### [What you are asked to do]
All lines in the records below with the word "reactant" must be returned.

### [Entries provided]
+ + + + +

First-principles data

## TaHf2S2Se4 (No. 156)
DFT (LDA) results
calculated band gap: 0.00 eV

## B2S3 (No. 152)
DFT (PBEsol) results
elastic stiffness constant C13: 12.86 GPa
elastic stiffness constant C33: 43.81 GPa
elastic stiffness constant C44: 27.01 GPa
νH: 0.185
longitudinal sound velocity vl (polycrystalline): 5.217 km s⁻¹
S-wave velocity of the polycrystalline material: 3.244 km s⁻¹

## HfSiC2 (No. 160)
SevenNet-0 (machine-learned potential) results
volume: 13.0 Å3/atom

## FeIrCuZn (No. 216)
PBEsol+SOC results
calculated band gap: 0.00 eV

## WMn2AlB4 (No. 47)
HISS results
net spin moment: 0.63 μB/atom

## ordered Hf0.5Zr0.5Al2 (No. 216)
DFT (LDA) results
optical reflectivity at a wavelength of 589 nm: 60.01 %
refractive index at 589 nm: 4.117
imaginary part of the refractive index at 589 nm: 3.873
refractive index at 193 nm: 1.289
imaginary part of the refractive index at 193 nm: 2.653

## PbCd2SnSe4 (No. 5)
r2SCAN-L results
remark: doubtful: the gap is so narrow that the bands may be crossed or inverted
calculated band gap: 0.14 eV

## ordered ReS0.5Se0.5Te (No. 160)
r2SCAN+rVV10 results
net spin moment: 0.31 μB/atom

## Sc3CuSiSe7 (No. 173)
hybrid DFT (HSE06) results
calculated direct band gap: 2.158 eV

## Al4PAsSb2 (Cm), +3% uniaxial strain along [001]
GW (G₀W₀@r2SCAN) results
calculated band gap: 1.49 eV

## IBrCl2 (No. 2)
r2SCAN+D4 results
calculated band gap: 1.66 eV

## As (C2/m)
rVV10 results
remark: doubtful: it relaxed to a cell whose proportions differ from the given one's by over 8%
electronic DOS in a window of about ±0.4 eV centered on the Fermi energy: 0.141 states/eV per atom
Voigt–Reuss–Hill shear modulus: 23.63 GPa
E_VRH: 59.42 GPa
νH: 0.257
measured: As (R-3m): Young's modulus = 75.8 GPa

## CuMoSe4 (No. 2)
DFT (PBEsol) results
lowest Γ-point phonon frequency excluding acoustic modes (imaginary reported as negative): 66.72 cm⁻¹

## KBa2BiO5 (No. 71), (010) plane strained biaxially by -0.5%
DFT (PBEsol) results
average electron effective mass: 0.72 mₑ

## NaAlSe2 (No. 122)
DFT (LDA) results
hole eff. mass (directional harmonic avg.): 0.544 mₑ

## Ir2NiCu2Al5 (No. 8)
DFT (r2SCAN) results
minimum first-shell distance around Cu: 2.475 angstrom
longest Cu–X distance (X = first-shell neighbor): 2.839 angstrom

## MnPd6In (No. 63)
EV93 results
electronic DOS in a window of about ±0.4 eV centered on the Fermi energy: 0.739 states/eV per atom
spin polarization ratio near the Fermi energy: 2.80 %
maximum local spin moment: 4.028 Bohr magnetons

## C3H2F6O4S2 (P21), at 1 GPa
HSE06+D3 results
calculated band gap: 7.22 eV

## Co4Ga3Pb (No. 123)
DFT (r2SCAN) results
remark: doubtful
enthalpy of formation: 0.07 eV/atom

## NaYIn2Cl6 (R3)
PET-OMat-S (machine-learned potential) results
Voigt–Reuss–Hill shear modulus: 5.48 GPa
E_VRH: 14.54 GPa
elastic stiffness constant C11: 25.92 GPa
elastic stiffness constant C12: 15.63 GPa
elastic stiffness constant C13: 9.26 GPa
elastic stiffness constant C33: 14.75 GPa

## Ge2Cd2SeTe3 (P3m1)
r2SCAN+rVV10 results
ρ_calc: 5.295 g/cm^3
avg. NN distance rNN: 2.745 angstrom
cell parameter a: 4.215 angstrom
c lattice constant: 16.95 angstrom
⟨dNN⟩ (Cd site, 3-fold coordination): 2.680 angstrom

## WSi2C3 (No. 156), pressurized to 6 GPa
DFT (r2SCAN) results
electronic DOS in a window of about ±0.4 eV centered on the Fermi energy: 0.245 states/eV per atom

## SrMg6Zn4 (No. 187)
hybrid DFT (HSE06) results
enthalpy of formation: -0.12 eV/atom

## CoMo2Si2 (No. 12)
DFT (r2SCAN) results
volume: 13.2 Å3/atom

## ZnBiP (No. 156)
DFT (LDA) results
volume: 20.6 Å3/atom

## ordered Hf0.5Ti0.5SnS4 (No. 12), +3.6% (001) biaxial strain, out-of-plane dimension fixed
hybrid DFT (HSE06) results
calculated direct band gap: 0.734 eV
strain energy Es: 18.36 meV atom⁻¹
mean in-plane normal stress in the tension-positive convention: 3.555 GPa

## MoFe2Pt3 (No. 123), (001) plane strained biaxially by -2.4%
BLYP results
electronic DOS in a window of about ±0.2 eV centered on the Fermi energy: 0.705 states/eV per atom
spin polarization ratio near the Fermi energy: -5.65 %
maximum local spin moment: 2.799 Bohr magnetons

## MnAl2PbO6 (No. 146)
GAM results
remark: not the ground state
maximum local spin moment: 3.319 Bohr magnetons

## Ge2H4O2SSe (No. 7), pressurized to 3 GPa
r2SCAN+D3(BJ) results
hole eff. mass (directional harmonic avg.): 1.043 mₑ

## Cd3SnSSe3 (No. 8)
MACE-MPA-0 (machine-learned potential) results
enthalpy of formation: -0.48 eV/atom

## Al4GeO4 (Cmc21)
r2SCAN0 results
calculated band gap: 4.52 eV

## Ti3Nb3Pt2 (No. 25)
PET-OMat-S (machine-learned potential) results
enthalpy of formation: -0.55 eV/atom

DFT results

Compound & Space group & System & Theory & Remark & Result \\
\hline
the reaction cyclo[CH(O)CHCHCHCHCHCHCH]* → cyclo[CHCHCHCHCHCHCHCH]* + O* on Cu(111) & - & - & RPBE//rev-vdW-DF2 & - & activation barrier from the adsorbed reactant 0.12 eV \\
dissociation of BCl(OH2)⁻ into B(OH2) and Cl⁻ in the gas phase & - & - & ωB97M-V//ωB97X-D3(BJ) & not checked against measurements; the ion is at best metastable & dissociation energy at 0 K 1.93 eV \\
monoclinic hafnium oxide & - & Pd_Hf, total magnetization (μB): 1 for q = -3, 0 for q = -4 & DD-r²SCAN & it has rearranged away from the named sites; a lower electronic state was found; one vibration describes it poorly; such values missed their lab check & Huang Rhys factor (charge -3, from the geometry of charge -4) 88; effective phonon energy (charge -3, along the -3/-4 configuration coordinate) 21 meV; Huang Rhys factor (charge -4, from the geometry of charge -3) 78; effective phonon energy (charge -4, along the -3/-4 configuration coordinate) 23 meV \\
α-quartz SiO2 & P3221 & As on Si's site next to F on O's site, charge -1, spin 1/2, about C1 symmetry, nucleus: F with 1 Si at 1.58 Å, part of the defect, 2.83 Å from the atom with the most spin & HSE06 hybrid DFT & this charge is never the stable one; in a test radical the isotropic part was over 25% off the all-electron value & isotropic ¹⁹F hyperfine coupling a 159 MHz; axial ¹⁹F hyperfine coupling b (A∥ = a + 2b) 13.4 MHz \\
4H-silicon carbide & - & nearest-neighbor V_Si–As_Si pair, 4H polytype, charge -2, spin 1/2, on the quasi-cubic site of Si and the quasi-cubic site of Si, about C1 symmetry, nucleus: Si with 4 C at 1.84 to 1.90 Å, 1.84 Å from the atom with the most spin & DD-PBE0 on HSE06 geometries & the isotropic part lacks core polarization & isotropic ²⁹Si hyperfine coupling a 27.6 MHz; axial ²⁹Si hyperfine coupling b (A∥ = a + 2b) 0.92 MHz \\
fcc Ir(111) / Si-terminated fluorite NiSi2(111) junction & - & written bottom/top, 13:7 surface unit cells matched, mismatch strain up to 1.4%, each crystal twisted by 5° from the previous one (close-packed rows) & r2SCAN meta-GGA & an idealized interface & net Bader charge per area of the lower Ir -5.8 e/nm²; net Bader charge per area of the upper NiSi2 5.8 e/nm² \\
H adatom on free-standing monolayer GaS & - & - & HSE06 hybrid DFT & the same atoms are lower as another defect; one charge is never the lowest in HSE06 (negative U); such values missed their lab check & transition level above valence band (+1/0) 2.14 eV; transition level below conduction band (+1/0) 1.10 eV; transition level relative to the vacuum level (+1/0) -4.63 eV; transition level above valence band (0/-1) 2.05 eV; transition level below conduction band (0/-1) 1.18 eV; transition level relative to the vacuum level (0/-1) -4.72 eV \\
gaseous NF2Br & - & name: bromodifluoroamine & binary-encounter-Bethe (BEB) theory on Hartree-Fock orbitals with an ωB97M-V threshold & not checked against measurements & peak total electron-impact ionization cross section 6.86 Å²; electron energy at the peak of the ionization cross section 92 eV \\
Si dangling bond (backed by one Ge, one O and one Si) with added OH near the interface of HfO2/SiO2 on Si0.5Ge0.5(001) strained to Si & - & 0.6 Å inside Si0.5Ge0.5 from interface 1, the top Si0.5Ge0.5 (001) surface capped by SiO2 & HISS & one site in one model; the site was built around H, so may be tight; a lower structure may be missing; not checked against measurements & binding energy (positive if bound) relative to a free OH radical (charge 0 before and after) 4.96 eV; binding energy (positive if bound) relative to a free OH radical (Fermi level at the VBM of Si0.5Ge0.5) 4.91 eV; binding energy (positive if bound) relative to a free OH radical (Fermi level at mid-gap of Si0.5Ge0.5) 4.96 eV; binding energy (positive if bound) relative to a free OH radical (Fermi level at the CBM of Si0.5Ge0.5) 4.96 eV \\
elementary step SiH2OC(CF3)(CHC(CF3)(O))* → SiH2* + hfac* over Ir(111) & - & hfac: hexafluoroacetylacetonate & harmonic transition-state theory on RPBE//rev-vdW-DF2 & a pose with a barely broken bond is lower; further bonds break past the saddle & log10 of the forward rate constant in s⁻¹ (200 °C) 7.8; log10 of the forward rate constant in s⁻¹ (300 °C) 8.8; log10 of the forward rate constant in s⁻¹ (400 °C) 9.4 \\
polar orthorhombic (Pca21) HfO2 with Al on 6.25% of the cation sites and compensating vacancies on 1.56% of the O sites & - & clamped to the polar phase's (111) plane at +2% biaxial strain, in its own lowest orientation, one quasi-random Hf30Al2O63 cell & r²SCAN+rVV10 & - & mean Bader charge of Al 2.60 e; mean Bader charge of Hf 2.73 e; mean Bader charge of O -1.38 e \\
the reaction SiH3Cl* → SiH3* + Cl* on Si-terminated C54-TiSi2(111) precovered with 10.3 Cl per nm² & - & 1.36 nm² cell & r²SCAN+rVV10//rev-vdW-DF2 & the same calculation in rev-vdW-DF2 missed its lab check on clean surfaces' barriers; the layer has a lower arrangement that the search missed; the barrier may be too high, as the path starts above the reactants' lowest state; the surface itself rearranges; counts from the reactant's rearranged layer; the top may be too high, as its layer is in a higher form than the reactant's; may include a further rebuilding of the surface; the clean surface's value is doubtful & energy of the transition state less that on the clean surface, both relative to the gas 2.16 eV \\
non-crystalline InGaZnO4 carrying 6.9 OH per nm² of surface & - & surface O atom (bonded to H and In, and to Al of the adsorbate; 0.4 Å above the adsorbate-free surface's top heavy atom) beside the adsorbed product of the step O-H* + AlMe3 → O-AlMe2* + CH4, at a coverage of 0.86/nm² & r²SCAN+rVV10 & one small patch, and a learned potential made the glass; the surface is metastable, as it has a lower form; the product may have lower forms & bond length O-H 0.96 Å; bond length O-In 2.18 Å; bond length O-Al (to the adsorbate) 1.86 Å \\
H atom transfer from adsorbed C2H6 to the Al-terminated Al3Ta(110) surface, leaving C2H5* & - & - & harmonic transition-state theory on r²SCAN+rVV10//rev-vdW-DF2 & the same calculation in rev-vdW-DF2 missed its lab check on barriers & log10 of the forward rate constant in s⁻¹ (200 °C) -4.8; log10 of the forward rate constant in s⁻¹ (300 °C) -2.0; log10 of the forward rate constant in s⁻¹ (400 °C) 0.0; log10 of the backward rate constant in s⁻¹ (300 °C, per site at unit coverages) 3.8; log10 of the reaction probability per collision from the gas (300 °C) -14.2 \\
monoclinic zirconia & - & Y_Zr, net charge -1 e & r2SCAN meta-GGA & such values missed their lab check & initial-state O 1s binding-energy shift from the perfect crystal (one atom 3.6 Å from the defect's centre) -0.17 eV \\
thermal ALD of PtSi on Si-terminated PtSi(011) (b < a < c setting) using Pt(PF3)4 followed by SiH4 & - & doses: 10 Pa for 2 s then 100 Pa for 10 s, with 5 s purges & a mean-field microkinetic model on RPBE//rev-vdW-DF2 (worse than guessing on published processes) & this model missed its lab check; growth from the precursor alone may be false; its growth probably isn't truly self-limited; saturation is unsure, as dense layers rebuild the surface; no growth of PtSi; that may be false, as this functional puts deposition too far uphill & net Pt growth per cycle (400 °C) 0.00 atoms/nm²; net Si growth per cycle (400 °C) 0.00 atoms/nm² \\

+ + + + +

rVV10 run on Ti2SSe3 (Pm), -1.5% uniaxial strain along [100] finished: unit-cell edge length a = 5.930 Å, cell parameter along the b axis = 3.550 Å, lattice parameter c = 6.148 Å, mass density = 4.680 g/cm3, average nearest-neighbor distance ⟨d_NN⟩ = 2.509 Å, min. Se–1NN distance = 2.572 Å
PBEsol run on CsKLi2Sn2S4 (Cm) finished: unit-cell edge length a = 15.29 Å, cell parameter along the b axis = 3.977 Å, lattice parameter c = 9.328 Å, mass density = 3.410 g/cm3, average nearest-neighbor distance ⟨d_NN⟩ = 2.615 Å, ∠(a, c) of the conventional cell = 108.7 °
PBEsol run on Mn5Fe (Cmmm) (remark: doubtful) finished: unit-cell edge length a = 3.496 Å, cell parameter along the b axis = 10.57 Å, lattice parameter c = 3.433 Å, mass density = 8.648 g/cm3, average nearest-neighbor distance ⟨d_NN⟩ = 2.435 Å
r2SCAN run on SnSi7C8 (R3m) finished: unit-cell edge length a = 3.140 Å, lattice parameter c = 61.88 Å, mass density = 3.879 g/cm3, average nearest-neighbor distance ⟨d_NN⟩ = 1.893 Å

+ + + + +

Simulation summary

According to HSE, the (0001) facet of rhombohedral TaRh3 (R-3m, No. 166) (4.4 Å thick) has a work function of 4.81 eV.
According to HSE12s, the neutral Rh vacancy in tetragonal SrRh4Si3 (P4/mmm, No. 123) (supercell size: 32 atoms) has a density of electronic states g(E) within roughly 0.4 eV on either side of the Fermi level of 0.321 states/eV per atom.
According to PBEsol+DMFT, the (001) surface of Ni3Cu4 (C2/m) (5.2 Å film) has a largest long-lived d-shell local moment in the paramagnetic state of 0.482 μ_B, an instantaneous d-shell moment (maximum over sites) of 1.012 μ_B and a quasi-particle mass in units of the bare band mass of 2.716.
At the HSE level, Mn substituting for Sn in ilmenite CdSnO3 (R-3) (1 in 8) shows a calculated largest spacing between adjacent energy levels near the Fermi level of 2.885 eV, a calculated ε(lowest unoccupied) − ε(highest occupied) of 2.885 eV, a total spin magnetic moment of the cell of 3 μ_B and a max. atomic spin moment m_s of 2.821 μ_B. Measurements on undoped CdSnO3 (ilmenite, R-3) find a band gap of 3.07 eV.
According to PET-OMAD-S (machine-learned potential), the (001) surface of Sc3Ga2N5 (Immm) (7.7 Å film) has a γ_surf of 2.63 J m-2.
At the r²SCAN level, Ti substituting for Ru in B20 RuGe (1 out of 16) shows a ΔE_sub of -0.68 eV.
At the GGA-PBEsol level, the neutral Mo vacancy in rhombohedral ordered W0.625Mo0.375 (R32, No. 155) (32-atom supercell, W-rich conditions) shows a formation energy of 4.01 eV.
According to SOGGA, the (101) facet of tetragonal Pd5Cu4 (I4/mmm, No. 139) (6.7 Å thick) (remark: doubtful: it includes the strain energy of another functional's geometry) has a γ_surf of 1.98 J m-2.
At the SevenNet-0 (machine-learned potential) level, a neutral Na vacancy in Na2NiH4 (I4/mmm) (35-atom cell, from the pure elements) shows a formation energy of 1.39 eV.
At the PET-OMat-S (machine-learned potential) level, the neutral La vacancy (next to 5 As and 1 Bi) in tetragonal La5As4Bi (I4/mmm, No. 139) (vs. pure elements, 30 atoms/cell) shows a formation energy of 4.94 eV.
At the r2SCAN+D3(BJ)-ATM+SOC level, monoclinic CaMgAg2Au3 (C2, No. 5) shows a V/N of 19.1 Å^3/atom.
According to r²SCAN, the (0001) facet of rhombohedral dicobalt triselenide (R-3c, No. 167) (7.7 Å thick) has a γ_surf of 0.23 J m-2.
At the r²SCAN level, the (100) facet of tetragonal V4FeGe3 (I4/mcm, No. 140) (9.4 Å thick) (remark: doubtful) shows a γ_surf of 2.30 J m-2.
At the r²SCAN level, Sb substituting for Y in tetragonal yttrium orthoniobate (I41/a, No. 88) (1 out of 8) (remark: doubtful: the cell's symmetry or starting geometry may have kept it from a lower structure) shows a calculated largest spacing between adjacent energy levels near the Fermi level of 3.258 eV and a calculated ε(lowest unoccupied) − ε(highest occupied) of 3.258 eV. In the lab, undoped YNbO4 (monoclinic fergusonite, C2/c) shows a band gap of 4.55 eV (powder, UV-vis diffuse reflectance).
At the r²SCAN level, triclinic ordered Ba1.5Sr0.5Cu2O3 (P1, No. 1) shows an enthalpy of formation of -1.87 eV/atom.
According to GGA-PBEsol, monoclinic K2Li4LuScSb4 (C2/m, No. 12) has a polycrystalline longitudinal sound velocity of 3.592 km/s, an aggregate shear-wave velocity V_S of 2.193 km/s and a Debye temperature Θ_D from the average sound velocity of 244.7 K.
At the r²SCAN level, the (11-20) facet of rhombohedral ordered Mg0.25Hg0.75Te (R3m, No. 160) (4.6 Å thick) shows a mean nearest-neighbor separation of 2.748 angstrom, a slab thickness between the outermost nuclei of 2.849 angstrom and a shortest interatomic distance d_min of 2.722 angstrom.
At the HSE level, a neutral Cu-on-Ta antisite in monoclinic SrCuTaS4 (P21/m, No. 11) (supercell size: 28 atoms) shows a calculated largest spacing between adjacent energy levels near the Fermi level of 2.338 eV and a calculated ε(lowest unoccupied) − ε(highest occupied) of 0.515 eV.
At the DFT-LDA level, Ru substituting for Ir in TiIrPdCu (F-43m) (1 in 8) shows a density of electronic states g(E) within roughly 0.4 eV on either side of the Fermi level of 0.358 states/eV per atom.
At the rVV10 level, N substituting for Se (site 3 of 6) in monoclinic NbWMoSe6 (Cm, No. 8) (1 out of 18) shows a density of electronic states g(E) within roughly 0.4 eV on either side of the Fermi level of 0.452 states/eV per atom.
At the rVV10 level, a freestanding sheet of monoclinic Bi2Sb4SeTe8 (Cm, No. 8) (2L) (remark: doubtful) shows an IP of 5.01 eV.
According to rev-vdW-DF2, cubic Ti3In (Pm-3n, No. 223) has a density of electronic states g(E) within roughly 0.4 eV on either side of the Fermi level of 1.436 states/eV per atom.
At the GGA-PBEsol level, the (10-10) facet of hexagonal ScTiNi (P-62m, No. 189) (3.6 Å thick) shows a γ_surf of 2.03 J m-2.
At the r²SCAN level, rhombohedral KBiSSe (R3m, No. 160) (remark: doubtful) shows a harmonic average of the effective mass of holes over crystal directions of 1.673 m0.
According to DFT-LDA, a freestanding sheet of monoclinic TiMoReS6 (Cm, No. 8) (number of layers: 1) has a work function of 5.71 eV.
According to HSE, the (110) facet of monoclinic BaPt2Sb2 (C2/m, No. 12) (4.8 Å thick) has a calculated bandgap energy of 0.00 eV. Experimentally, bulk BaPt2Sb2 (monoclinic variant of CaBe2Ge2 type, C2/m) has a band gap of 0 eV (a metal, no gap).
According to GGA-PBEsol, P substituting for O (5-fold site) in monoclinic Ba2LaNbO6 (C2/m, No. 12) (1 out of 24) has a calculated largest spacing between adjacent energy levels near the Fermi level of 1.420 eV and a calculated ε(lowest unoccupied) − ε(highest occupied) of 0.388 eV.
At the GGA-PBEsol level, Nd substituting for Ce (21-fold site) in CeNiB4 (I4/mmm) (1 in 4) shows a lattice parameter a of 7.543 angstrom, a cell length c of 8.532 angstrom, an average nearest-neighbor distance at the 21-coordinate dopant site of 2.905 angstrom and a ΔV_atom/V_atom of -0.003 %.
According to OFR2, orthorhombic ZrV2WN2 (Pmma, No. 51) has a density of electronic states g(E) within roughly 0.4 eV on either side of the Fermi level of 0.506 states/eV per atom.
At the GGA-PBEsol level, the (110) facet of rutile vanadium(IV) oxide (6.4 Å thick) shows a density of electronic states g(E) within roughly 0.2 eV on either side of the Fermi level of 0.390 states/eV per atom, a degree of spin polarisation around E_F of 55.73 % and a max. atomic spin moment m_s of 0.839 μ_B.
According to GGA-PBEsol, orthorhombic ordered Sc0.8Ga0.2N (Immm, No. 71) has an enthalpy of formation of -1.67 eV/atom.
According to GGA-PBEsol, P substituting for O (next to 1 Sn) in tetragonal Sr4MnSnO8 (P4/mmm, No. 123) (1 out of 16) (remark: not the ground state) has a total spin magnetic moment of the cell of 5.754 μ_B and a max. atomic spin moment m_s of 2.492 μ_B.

+ + + + +

### [Response area]
the reaction cyclo[CH(O)CHCHCHCHCHCHCH]* → cyclo[CHCHCHCHCHCHCHCH]* + O* on Cu(111) & - & - & RPBE//rev-vdW-DF2 & - & activation barrier from the adsorbed reactant 0.12 eV \\
the reaction SiH3Cl* → SiH3* + Cl* on Si-terminated C54-TiSi2(111) precovered with 10.3 Cl per nm² & - & 1.36 nm² cell & r²SCAN+rVV10//rev-vdW-DF2 & the same calculation in rev-vdW-DF2 missed its lab check on clean surfaces' barriers; the layer has a lower arrangement that the search missed; the barrier may be too high, as the path starts above the reactants' lowest state; the surface itself rearranges; counts from the reactant's rearranged layer; the top may be too high, as its layer is in a higher form than the reactant's; may include a further rebuilding of the surface; the clean surface's value is doubtful & energy of the transition state less that on the clean surface, both relative to the gas 2.16 eV \\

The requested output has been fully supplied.